Task details>
List every phrase that stands in double quotation marks in the passage on Korean media and the US, in order of appearance.

Extract provided>

=== Begin Enclosure ===

At the same time Korean media are actively discussing another conflict with the US — over changes to Korea’s law on networks and online platforms, the so‑called “anti‑disinformation law” (정보통신망법 개정안). As Maeil Kyungje reports, the US State Department in early January expressed “serious concern” that the new rules could negatively affect the business of “US‑based online platforms” and weaken freedom of expression. Seoul insists the law is aimed at protecting users and does not discriminate against particular countries or companies. An editorial column on the Daum portal states that the ruling party “pushed through” the law, effectively ignoring warnings that it could become “the fuse for a trade conflict with the US,” and now risks facing both pressure from American authorities and displeasure from global IT giants. For a Korean audience this recalls European debates on digital regulation, but with an important difference: Europe at least has its own digital champions and economic weight, while Korea fears being squeezed between American and Chinese platforms and losing space for its own regulatory policy.

Korean analytical programs, such as Yonhap News TV’s report on the war in Ukraine and the US role, paint an even more complex picture. The piece highlights that Russia continues to increase strikes on Ukraine’s energy infrastructure precisely as talks on a ceasefire are underway, while the US, “advocating peace,” avoids more active intervention that could change the balance on the battlefield. For a Korean viewer the familiar motif is audible: America supports an ally but carefully meters the degree of involvement, primarily based on its own risks. Seoul projects the Ukrainian case onto its own situation with North Korea and China: how far is the US willing to go to defend an ally if that risks direct confrontation with a nuclear power?

=== End Enclosure ===

Data provided>
=== Begin Enclosure ===

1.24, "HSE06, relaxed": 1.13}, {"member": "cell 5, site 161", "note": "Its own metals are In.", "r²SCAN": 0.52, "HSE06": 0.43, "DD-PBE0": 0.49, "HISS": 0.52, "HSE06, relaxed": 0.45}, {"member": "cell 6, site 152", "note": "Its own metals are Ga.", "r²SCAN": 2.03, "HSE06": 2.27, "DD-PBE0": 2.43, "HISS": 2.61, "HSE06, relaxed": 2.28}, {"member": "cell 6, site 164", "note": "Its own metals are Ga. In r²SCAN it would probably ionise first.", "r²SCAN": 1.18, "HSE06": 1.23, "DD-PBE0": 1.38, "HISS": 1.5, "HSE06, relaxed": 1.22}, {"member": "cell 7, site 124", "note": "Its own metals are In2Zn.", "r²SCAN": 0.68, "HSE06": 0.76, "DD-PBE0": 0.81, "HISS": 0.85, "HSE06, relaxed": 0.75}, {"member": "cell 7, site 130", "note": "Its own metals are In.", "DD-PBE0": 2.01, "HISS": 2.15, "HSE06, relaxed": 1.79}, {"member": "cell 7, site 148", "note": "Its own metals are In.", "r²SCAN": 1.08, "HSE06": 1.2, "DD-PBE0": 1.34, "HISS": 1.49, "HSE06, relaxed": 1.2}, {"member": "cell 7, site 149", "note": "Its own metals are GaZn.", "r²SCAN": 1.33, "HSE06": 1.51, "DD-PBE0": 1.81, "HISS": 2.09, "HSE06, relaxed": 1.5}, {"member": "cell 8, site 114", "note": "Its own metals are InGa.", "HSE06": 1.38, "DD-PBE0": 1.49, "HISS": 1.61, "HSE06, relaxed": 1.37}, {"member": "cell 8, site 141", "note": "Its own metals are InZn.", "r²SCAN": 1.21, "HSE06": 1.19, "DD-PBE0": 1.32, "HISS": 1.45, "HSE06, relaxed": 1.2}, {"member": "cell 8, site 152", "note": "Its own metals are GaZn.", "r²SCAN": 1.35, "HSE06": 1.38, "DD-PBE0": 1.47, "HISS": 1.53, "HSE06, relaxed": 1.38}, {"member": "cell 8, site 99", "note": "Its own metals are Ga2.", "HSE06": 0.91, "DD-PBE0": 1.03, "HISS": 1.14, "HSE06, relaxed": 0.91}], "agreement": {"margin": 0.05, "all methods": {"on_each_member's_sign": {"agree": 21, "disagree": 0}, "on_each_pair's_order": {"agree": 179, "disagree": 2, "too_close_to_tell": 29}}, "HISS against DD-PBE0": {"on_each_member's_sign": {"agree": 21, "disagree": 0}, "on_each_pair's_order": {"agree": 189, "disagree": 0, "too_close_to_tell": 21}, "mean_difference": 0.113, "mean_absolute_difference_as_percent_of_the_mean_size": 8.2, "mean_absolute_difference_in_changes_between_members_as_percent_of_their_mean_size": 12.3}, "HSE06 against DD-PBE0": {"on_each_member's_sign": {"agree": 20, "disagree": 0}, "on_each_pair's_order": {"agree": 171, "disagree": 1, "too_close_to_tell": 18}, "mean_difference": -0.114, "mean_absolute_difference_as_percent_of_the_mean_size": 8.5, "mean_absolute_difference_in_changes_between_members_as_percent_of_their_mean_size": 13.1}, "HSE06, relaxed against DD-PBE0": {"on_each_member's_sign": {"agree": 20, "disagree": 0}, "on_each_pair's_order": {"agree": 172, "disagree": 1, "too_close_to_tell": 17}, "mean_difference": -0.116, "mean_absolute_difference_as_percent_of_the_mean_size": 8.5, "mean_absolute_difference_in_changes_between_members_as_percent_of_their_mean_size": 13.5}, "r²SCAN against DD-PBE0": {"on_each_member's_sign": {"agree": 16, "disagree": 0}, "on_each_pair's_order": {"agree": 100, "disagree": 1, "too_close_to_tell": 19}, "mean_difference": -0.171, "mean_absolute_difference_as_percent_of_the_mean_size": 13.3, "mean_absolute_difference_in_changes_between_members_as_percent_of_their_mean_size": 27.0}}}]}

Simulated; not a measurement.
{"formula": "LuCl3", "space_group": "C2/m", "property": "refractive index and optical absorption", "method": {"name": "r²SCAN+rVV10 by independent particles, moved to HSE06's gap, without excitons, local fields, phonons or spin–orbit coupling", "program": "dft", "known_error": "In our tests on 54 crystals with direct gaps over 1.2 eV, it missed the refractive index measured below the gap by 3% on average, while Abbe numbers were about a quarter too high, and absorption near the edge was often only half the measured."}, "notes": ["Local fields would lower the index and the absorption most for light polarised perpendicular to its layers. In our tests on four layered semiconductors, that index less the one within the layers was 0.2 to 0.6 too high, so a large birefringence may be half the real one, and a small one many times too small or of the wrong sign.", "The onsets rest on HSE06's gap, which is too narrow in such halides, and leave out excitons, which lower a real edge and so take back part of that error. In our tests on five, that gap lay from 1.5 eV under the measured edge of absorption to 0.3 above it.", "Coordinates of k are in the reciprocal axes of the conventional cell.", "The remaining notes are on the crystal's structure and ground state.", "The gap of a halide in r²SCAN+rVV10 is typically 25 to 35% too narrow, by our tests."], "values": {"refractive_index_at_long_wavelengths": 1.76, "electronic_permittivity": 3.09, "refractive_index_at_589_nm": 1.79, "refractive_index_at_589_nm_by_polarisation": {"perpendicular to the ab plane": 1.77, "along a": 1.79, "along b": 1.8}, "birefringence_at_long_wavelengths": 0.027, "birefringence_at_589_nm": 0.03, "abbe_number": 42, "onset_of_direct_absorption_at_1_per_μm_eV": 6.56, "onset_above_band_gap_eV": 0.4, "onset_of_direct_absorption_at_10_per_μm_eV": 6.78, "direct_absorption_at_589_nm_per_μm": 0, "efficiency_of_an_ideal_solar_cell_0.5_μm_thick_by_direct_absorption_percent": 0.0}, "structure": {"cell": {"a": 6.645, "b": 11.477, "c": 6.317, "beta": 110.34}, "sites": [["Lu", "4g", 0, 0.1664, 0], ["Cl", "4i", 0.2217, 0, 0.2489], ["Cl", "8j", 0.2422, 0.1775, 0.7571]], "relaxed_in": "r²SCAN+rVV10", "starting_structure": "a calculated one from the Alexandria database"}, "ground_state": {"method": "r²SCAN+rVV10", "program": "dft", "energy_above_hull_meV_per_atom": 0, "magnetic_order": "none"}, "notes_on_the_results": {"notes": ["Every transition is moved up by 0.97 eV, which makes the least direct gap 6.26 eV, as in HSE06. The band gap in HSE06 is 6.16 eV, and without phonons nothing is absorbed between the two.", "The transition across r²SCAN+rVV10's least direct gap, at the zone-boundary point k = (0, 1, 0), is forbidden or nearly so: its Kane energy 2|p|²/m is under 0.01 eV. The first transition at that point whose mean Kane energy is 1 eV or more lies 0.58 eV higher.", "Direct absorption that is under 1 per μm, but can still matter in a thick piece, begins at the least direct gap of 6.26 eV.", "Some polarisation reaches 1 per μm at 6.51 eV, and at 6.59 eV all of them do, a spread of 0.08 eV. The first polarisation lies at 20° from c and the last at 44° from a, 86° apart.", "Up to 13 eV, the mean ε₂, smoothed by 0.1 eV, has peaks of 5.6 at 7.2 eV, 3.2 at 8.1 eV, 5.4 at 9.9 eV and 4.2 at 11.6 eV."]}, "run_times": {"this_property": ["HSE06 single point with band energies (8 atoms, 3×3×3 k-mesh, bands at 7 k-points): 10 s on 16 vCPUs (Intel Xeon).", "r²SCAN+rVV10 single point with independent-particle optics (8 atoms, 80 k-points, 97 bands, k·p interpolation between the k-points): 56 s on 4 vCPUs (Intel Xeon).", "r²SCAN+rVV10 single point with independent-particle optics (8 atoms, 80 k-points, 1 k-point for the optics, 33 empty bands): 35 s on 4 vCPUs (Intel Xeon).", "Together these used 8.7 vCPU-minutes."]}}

=== End Enclosure ===

Exercise response>
- “anti‑disinformation law”
- “serious concern”
- “US‑based online platforms”
- “pushed through”
- “the fuse for a trade conflict with the US”
- “advocating peace”